## WHAT THIS TASK INVOLVES
Give back the entries below verbatim.

## DATASET
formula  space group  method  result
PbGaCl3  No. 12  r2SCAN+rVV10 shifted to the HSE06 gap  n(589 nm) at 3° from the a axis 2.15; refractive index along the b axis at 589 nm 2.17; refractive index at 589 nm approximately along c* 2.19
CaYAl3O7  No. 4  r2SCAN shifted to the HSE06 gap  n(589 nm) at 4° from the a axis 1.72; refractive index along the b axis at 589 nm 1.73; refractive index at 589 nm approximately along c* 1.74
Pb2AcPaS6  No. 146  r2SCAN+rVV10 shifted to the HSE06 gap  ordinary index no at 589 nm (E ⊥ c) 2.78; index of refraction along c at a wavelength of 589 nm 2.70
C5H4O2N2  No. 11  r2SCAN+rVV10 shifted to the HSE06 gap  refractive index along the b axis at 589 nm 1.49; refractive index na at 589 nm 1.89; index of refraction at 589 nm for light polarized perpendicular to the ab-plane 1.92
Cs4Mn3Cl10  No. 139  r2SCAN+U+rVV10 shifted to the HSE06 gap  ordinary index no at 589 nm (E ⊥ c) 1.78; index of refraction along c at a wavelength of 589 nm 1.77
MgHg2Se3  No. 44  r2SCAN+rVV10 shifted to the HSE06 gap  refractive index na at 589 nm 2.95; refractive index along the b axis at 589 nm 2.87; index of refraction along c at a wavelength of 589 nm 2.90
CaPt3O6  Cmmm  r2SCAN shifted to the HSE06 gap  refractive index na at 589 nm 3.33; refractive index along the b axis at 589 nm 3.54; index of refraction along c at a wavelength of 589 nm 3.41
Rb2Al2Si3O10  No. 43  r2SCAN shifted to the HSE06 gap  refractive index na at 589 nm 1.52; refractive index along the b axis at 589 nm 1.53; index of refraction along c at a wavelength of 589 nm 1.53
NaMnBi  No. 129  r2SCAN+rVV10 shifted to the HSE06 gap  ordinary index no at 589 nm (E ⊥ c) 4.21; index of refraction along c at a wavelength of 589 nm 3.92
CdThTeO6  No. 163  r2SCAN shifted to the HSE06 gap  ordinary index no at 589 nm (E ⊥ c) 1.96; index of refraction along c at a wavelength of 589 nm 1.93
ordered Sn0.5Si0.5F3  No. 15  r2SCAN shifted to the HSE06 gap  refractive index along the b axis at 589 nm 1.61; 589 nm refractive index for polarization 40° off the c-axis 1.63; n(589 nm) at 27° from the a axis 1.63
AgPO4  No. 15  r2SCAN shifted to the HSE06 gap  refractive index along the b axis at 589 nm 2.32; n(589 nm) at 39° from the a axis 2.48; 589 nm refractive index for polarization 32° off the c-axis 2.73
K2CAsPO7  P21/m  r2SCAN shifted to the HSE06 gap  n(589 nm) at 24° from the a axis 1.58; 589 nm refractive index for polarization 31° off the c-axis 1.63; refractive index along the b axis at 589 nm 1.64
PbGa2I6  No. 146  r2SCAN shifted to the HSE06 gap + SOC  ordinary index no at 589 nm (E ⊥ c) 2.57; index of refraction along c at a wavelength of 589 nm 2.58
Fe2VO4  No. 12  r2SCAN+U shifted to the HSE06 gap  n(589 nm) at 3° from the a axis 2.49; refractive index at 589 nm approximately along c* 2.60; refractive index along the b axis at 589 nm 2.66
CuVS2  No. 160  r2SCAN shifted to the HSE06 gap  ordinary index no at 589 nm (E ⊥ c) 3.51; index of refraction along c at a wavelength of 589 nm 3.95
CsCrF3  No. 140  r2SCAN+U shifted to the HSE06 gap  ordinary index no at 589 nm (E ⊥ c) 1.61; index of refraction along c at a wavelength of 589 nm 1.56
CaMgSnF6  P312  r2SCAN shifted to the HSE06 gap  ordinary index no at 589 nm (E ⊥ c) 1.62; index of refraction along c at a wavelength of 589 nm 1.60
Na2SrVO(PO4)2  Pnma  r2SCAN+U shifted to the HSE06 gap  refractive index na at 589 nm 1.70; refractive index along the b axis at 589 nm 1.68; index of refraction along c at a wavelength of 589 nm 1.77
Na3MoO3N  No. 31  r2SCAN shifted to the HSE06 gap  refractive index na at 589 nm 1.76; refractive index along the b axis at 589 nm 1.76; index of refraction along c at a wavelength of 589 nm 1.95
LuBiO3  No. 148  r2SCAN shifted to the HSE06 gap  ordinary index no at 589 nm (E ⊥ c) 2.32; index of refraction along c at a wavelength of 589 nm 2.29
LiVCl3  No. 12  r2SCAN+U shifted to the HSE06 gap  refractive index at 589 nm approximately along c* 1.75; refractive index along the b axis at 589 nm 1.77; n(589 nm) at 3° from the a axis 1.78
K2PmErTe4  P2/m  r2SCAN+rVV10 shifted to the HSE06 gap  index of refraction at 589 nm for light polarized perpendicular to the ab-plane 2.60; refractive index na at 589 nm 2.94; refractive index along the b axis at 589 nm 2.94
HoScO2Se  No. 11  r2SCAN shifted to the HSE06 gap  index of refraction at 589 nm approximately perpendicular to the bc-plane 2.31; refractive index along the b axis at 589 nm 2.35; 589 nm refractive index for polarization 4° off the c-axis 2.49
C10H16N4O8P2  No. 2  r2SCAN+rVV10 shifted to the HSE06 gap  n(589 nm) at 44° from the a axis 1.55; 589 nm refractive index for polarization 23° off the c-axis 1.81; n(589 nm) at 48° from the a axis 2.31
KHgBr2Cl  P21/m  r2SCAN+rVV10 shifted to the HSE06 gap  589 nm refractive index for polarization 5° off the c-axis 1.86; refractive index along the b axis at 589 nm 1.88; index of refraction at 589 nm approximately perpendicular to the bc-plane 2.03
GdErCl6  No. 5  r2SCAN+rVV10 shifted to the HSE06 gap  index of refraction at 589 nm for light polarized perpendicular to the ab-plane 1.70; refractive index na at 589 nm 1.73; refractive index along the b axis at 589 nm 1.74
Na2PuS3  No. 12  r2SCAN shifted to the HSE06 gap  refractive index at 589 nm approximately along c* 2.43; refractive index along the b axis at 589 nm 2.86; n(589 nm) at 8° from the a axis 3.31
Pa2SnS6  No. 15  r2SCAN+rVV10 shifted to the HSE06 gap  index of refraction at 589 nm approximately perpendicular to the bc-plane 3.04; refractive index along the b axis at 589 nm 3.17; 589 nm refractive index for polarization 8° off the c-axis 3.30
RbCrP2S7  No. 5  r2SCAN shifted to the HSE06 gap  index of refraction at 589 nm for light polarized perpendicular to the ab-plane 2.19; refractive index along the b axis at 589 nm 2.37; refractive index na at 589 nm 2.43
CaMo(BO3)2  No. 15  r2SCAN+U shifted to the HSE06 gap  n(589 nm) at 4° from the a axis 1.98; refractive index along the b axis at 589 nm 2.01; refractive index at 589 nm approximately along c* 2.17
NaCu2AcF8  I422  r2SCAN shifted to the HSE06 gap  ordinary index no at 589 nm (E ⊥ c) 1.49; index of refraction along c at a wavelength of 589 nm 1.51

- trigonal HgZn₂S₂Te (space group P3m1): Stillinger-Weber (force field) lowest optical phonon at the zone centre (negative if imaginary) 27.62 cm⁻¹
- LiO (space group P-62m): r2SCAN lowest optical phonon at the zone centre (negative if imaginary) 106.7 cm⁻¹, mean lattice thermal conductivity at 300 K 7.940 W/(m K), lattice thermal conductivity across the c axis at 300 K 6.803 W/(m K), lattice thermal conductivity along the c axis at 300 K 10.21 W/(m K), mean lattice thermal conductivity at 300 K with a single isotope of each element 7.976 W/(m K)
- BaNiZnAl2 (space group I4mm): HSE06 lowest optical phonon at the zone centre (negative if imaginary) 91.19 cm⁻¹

## ANSWER TO THIS EXERCISE
formula  space group  method  result
PbGaCl3  No. 12  r2SCAN+rVV10 shifted to the HSE06 gap  n(589 nm) at 3° from the a axis 2.15; refractive index along the b axis at 589 nm 2.17; refractive index at 589 nm approximately along c* 2.19
CaYAl3O7  No. 4  r2SCAN shifted to the HSE06 gap  n(589 nm) at 4° from the a axis 1.72; refractive index along the b axis at 589 nm 1.73; refractive index at 589 nm approximately along c* 1.74
Pb2AcPaS6  No. 146  r2SCAN+rVV10 shifted to the HSE06 gap  ordinary index no at 589 nm (E ⊥ c) 2.78; index of refraction along c at a wavelength of 589 nm 2.70
C5H4O2N2  No. 11  r2SCAN+rVV10 shifted to the HSE06 gap  refractive index along the b axis at 589 nm 1.49; refractive index na at 589 nm 1.89; index of refraction at 589 nm for light polarized perpendicular to the ab-plane 1.92
Cs4Mn3Cl10  No. 139  r2SCAN+U+rVV10 shifted to the HSE06 gap  ordinary index no at 589 nm (E ⊥ c) 1.78; index of refraction along c at a wavelength of 589 nm 1.77
MgHg2Se3  No. 44  r2SCAN+rVV10 shifted to the HSE06 gap  refractive index na at 589 nm 2.95; refractive index along the b axis at 589 nm 2.87; index of refraction along c at a wavelength of 589 nm 2.90
CaPt3O6  Cmmm  r2SCAN shifted to the HSE06 gap  refractive index na at 589 nm 3.33; refractive index along the b axis at 589 nm 3.54; index of refraction along c at a wavelength of 589 nm 3.41
Rb2Al2Si3O10  No. 43  r2SCAN shifted to the HSE06 gap  refractive index na at 589 nm 1.52; refractive index along the b axis at 589 nm 1.53; index of refraction along c at a wavelength of 589 nm 1.53
NaMnBi  No. 129  r2SCAN+rVV10 shifted to the HSE06 gap  ordinary index no at 589 nm (E ⊥ c) 4.21; index of refraction along c at a wavelength of 589 nm 3.92
CdThTeO6  No. 163  r2SCAN shifted to the HSE06 gap  ordinary index no at 589 nm (E ⊥ c) 1.96; index of refraction along c at a wavelength of 589 nm 1.93
ordered Sn0.5Si0.5F3  No. 15  r2SCAN shifted to the HSE06 gap  refractive index along the b axis at 589 nm 1.61; 589 nm refractive index for polarization 40° off the c-axis 1.63; n(589 nm) at 27° from the a axis 1.63
AgPO4  No. 15  r2SCAN shifted to the HSE06 gap  refractive index along the b axis at 589 nm 2.32; n(589 nm) at 39° from the a axis 2.48; 589 nm refractive index for polarization 32° off the c-axis 2.73
K2CAsPO7  P21/m  r2SCAN shifted to the HSE06 gap  n(589 nm) at 24° from the a axis 1.58; 589 nm refractive index for polarization 31° off the c-axis 1.63; refractive index along the b axis at 589 nm 1.64
PbGa2I6  No. 146  r2SCAN shifted to the HSE06 gap + SOC  ordinary index no at 589 nm (E ⊥ c) 2.57; index of refraction along c at a wavelength of 589 nm 2.58
Fe2VO4  No. 12  r2SCAN+U shifted to the HSE06 gap  n(589 nm) at 3° from the a axis 2.49; refractive index at 589 nm approximately along c* 2.60; refractive index along the b axis at 589 nm 2.66
CuVS2  No. 160  r2SCAN shifted to the HSE06 gap  ordinary index no at 589 nm (E ⊥ c) 3.51; index of refraction along c at a wavelength of 589 nm 3.95
CsCrF3  No. 140  r2SCAN+U shifted to the HSE06 gap  ordinary index no at 589 nm (E ⊥ c) 1.61; index of refraction along c at a wavelength of 589 nm 1.56
CaMgSnF6  P312  r2SCAN shifted to the HSE06 gap  ordinary index no at 589 nm (E ⊥ c) 1.62; index of refraction along c at a wavelength of 589 nm 1.60
Na2SrVO(PO4)2  Pnma  r2SCAN+U shifted to the HSE06 gap  refractive index na at 589 nm 1.70; refractive index along the b axis at 589 nm 1.68; index of refraction along c at a wavelength of 589 nm 1.77
Na3MoO3N  No. 31  r2SCAN shifted to the HSE06 gap  refractive index na at 589 nm 1.76; refractive index along the b axis at 589 nm 1.76; index of refraction along c at a wavelength of 589 nm 1.95
LuBiO3  No. 148  r2SCAN shifted to the HSE06 gap  ordinary index no at 589 nm (E ⊥ c) 2.32; index of refraction along c at a wavelength of 589 nm 2.29
LiVCl3  No. 12  r2SCAN+U shifted to the HSE06 gap  refractive index at 589 nm approximately along c* 1.75; refractive index along the b axis at 589 nm 1.77; n(589 nm) at 3° from the a axis 1.78
K2PmErTe4  P2/m  r2SCAN+rVV10 shifted to the HSE06 gap  index of refraction at 589 nm for light polarized perpendicular to the ab-plane 2.60; refractive index na at 589 nm 2.94; refractive index along the b axis at 589 nm 2.94
HoScO2Se  No. 11  r2SCAN shifted to the HSE06 gap  index of refraction at 589 nm approximately perpendicular to the bc-plane 2.31; refractive index along the b axis at 589 nm 2.35; 589 nm refractive index for polarization 4° off the c-axis 2.49
C10H16N4O8P2  No. 2  r2SCAN+rVV10 shifted to the HSE06 gap  n(589 nm) at 44° from the a axis 1.55; 589 nm refractive index for polarization 23° off the c-axis 1.81; n(589 nm) at 48° from the a axis 2.31
KHgBr2Cl  P21/m  r2SCAN+rVV10 shifted to the HSE06 gap  589 nm refractive index for polarization 5° off the c-axis 1.86; refractive index along the b axis at 589 nm 1.88; index of refraction at 589 nm approximately perpendicular to the bc-plane 2.03
GdErCl6  No. 5  r2SCAN+rVV10 shifted to the HSE06 gap  index of refraction at 589 nm for light polarized perpendicular to the ab-plane 1.70; refractive index na at 589 nm 1.73; refractive index along the b axis at 589 nm 1.74
Na2PuS3  No. 12  r2SCAN shifted to the HSE06 gap  refractive index at 589 nm approximately along c* 2.43; refractive index along the b axis at 589 nm 2.86; n(589 nm) at 8° from the a axis 3.31
Pa2SnS6  No. 15  r2SCAN+rVV10 shifted to the HSE06 gap  index of refraction at 589 nm approximately perpendicular to the bc-plane 3.04; refractive index along the b axis at 589 nm 3.17; 589 nm refractive index for polarization 8° off the c-axis 3.30
RbCrP2S7  No. 5  r2SCAN shifted to the HSE06 gap  index of refraction at 589 nm for light polarized perpendicular to the ab-plane 2.19; refractive index along the b axis at 589 nm 2.37; refractive index na at 589 nm 2.43
CaMo(BO3)2  No. 15  r2SCAN+U shifted to the HSE06 gap  n(589 nm) at 4° from the a axis 1.98; refractive index along the b axis at 589 nm 2.01; refractive index at 589 nm approximately along c* 2.17
NaCu2AcF8  I422  r2SCAN shifted to the HSE06 gap  ordinary index no at 589 nm (E ⊥ c) 1.49; index of refraction along c at a wavelength of 589 nm 1.51

- trigonal HgZn₂S₂Te (space group P3m1): Stillinger-Weber (force field) lowest optical phonon at the zone centre (negative if imaginary) 27.62 cm⁻¹
- LiO (space group P-62m): r2SCAN lowest optical phonon at the zone centre (negative if imaginary) 106.7 cm⁻¹, mean lattice thermal conductivity at 300 K 7.940 W/(m K), lattice thermal conductivity across the c axis at 300 K 6.803 W/(m K), lattice thermal conductivity along the c axis at 300 K 10.21 W/(m K), mean lattice thermal conductivity at 300 K with a single isotope of each element 7.976 W/(m K)
- BaNiZnAl2 (space group I4mm): HSE06 lowest optical phonon at the zone centre (negative if imaginary) 91.19 cm⁻¹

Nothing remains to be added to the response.